Perfectionism is the unparalleled defense for emotionally abandoned children. The existential unattainability of perfection saves the child from giving up, unless or until, scant success forces her to retreat into the depression of a dissociative disorder, or launches her hyperactively into an incipient conduct disorder. Perfectionism also provides a sense of meaning and direction for the powerless and unsupported child. In the guise of self-control, striving to be perfect offers a simulacrum of a sense of control. Self-control is also safer to pursue because abandoning parents typically reserve their severest punishment for children who are vocal about their negligence.


I struggle everyday with the fear of abandonment. I really don't have anyone in my life, as it is. Well, maybe this has been on purpose? If there isn't anyone there, then, I do not have to face my fear. Right?


I am constantly needing to appear perfect, otherwise, I'll be rejected.


I'm not enough. I tolerated criticism, verbal and physical abuse from all of my past relationships, just to avoid being alone. Who really even knows my true self. I hide that, too.


I recently lost the best thing that has ever happened to me, or, so I thought. She was an amazing, loving, caring, supportive woman. She was an incredible partner, treated me like a queen. Instead of allowing space, my anxiety really got the best of me. I started panicking when she didn't call or text which quickly manifested into anger. I was clingy, demanding and forceful, then, my tone was aggressive and frightening. She was pulling away and I was in a frantic psychotic state of mind, breaking.
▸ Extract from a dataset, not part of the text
formula & space group & system & method & remark & result & measured \\
\hline
4H-zinc(II) sulfide & - & uniaxial [11-20] strain of -1.2% & LDA & - & cell volume per atom 18.9 Å3/atom & unstrained ZnS (4-layer polytype, P63mc): volume = 19.81 Å³/atom (diffraction) \\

I still loved her and continued the relationship, even though I had already ended it. So instead, a focusing on this fear of abandonment, and learn to cope with the obvious, I descended into darkness.
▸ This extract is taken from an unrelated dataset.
Calculated properties

Crystal, System, Theory, Remark, Log10 of the uptake rate on W(110) over that on Si3N4 (250 °C), Log10 of the uptake rate on W(110) over that on Si3N4 (400 °C), Log10 of the uptake rate on W(110) over that on Si3N4 (550 °C)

"Hello, Crystal, Jose, Molly, Charlie, Adam, Even and Harry."

A reunion of some sort.


Working all hours, late at night, to avoid my obsession, wondering why she didn't call me, or text me all day long. When I changed my schedule to work late at night, I slept during the day. Everything triggered powerful, painful emotions; shame, sadness loneliness, longing, anger, anxiety.


Sometimes it's easier to lower my expectations. Relationships require too much work energy, emotions and...I don't want to do it anymore. Now, when I was with her I couldn't help but feel numb, emotionally closed off. Wondering every second of everyday, when will I see her again? Would I let her in again? Should I get sober?


I can't risk being vulnerable, actually sharing my authentic self with someone, so they can slam the door in my face. I'll never understand the shift in our relationship. One minute, I was valued, respected understood and worthy; flaws and all. Until, I just wasn't. No explanation, no closure, just silence. And now I know I need to let go of her for leaving my heart confused, conflicted and lost. I am cursed.


Why am I always ruining relationships?